At Bonhams, where £3.26m worth of Mod Brit art changed hands on June 13 in New Bond Street, the stand-out entry was John Minton’s (1917-57) neo-romantic work, Summer Landscape.

The large 22in x 2ft 8in (56 x 81cm) pen and ink work shows the abiding influence on Minton of the etchings and drawings of 19th century landscape Romantic painter Samuel Palmer. It was executed in 1945 after visits to south Cornwall.

Matthew Bradbury, Bonhams director of Modern British and Irish art, described the work as “mesmeric… in which the figures and the landscape meld into one. It’s a highly accomplished composition by an artist at the peak of his powers.”

It drew plenty of competition against a £30,000-50,000 guide and was knocked down at £120,000, a new auction record for a work on paper by the artist.

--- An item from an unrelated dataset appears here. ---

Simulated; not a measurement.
{"formula": "Sc6PSe2S3", "space_group": "C2/m", "property": "relaxed structure and formation energy", "method": {"name": "r²SCAN", "program": "dft", "known_error": "On compounds other than oxides and halides in our tests, it missed measured formation enthalpies by 0.06 eV per atom and volumes by 1.6% on average. Its competing phases and elements may have used any of our builds. Put on one zero, their energies agreed within 0.13 meV per atom in nine of ten, but about one magnetic run in fifty ended in another state."}, "notes": ["A learned potential took the relaxation's first steps, and DFT finished it. No distortion of lower symmetry was looked for, except any that an order of spins or orbitals brings, so the crystal may be unstable against one.", "The hull is built from a list of measured and predicted phases of these elements, in the same method. Most of those were relaxed by a learned potential and then loosely by DFT, which in a few left the potential's cell as it was.", "In our tests the cohesive energies of 22 transition metals missed by 0.4 eV per atom on average, and a compound carries its elements' errors in proportion.", "The states at the Fermi level are averaged over about 0.1 eV.", "A label such as Sc1 counts that element's sites, in the structure's order.", "The formation energy is relative to hcp Sc (ferromagnetic in r²SCAN, unlike the real metal; the moments lower that metal by about 40 meV per Sc atom), black P (measured enthalpies usually start from red P or else from white P, which lies higher), trigonal Se and orthorhombic S₈.", "Our list of phases has no other structure of this formula, so none was compared."], "values": {"formation_energy_eV_per_atom": -1.976, "energy_above_hull_meV_per_atom": 27, "cohesive_energy_eV_per_atom": 5.43, "band_gap_eV": 0.0, "states_at_fermi_level_per_eV_per_atom": 0.39, "unenhanced_sommerfeld_coefficient_mJ_per_K2_per_mol_of_atoms": 0.91, "density_g_per_cm3": 4.09, "volume_Å3_per_atom": 18.79, "magnetic_order": "none", "dimensions_of_bonding": 3, "is_polar": false, "nearest_neighbours_Å": {"Sc–P": 2.57, "Sc–S": 2.57, "Sc–Se": 2.75}, "neighbours": {"Sc1": "1 P at 2.57 Å, 3 S (2 at 2.62 and 1 at 2.76 Å), 2 Se at 2.75 Å and 5 Sc (1 at 3.50, 2 at 3.51 and 2 at 3.62 Å) [ScPS₃Se₂ octahedron, angles 86 to 96°]", "Sc2": "3 S (2 at 2.57 and 1 at 2.70 Å), 1 P at 2.58 Å, 2 Se at 2.76 Å and 3 Sc (1 at 3.51, 1 at 3.53 and 1 at 3.62 Å) [ScS₃PSe₂ octahedron, angles 86 to 95°]", "P": "6 Sc (2 at 2.57 and 4 at 2.58 Å)", "Se": "6 Sc (2 at 2.75 and 4 at 2.76 Å)", "S1": "6 Sc (4 at 2.57 and 2 at 2.76 Å)", "S2": "6 Sc (2 at 2.57, 2 at 2.62 and 2 at 2.70 Å)"}, "lowest_mixture_of_other_formulas": [{"formula": "Sc2SeS", "space_group": "P6_3/mmc", "share_of_atoms": 0.556, "formation_energy_eV_per_atom": -2.017, "structure_is_by_analogy": true}, {"formula": "Sc3PS2", "space_group": "Immm", "share_of_atoms": 0.333, "formation_energy_eV_per_atom": -2.025, "structure_is_from": "Alexandria"}, {"formula": "Sc2PSe", "space_group": "P6_3/mmc", "share_of_atoms": 0.111, "formation_energy_eV_per_atom": -1.861, "structure_is_by_analogy": true}], "energy_above_that_mixture_meV_per_atom": 27}, "structure": {"cell": {"a": 6.524, "b": 11.3, "c": 6.49, "beta": 109.56}, "sites": [["Sc", "4i", 0.2237, 0, 0.7414], ["Sc", "8j", 0.2416, 0.156, 0.2599], ["P", "2a", 0, 0, 0], ["Se", "4g", 0, 0.334, 0], ["S", "2d", 0, 0.5, 0.5], ["S", "4h", 0, 0.1723, 0.5]], "relaxed_in": "r²SCAN", "before_relaxation": {"source": "a calculated one from the Alexandria database", "space_group": "C2/m", "cell": {"a": 6.522, "b": 11.326, "c": 6.507, "beta": 109.46}, "sites": [["Sc", "4i", 0.2242, 0, 0.7381], ["Sc", "8j", 0.2429, 0.1557, 0.2613], ["P", "2a", 0, 0, 0], ["Se", "4g", 0, 0.334, 0], ["S", "2d", 0, 0.5, 0.5], ["S", "4h", 0, 0.1727, 0.5]]}}, "notes_on_the_results": {"notes": ["Through its 1 P, 2 Se and 3 S, each Sc shares edges with 12 Sc, and corners with 6 Sc (Sc–P/S/Se–Sc 172 to 180°).", "No lower state came from starting with parallel spins."]}, "run_times": {"relaxation_and_ground_state": ["The learned potential PET-MAD, first guess at the structure, which DFT may not use (12 atoms): 14 s on 4 vCPUs (AMD EPYC).", "r²SCAN single point, 2 runs (12 atoms): 13 s (36 k-points, spin-polarised) and 15 s (160 k-points, light settings) on 4 vCPUs (AMD EPYC).", "r²SCAN single point, 3 runs (12 atoms): from 8 s (160 k-points, spin-polarised, light settings) to 13 s (448 k-points) on 16 vCPUs (AMD EPYC), summing to 30 s.", "r²SCAN relaxation (12 atoms, 192 k-points, 5 steps): 16 s on 16 vCPUs (AMD EPYC).", "r²SCAN single point with band energies (12 atoms, 6×6×6 k-mesh, bands at 282 k-points): 19 s on 16 vCPUs (AMD EPYC).", "Together these used 20 vCPU-minutes."]}}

Minton has been performing well on the secondary market in recent years. In 2016, his auction record was broken twice when two large-scale Jamaican paintings sold at Christie’s for premium-inclusive prices of £188,500 and £293,000.

Top spot at Bonhams went to Jack B Yeats’ (1871-1957) vivid green canvas, Donnelly’s Hollow. One of the artist’s larger works, the 2ft x 3ft (61 x 91cm) oil depicts the natural amphitheatre at the Curragh in County Kildare where, in 1815, the Irish boxer Dan Donnelly defeated the English champion, George Cooper.

Boxing was a passion for the sports-mad Yeats, and Donnelly’s Hollow is one in a series of later paintings that revisited the obsessions of the artist’s youth.

It failed to match its punchy £300,000-500,000 guide and sold for £280,000. The lack of a dominant figure in the composition may have had some bearing on the price.